The Dodsland-Hoosier Viking field was discovered in 1953. The location of the field in southwestern Saskatchewan is shown in Figure 1. The field consists of a complex series of oil and gas pools, as depicted in Figure 2. Development of the field occurred rapidly during the late 1950's, followed by unitization and subsequent waterfloods. A resurgence of development occurred during the early 1980's in response to government incentives.

The Kiyiu Lake Voluntary Unit No.1 was developed in 1983 and 1984. A waterflood was planned, and government approval obtained during 1985. However, the dramatic dip in oil prices in early 1986 delayed implementation of the project. A detailed re-evaluation was commissioned by the client, J.C. International Petroleum Ltd. to more closely evaluate waterflood economics under the more severe economic conditions of 1988.

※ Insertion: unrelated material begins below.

First-principles data

Conduction electrons in HgCu2GeTeS3 (Cm) was studied in HSE06+SOC, where its peak τ-scaled power factor σS²/τ at 300 K under the constraint abs(S) ≥ 100 μV K⁻¹ equals 1.4 ×10¹⁰ W/(m K² s), its peak τ-scaled power factor σS²/τ at 600 K under the constraint abs(S) ≥ 100 μV K⁻¹ equals 7.9 ×10¹⁰ W/(m K² s) and its peak τ-scaled power factor σS²/τ at 900 K under the constraint abs(S) ≥ 100 μV K⁻¹ equals 17 ×10¹⁰ W/(m K² s).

The geology of the field was comprehensively documented in a paper by W.E. Evans1. Two main factors control the occurrence of oil and gas in this field:

  • the separate linear sandstone bodies, which overlap.

  • the structure, which is controlled by underlying solution collapse and post depositional compaction.

Figure 3 shows the axes of the overlapping members and Figure 4 displays the stratigraphic relationship of the sandstone bodies. Cross sections through the center of the members (Figure 5) demonstrate how both of the above factors resulted in a system of oil and gas accumulations shown earlier (Figure 2).

The lithology in the field has been studied in detail by Tooth et al 2. The vast majority of reservoir rock consists of finely interlaminated sands, siltstones, and shales. These laminations are typically 1/2" thick. Core analysis near the study area yields porosities from 16 to 24% and permeabilities ranging from 0.1 mD to 40 mD. The average porosity and permeability are 20.7% and 6.3 mD, respectively. A basal chart conglomerate is also found in some members, but is not thought to be present in significant amounts within the study area.

Overall, the Viking formation in this field is of poor reservoir quality.


Production from such a low permeability reservoir requires hydraulic fracture stimulation, and results in a characteristic production profile. Economic evaluations have been conducted for a number of companies with substantial production from this field. Reserves are determined using type curves, an example of which is shown in Figure 6. The production profile is determined by multiplying the initial production times the normalized rates in Figure 6. After two years an exponential decline is used.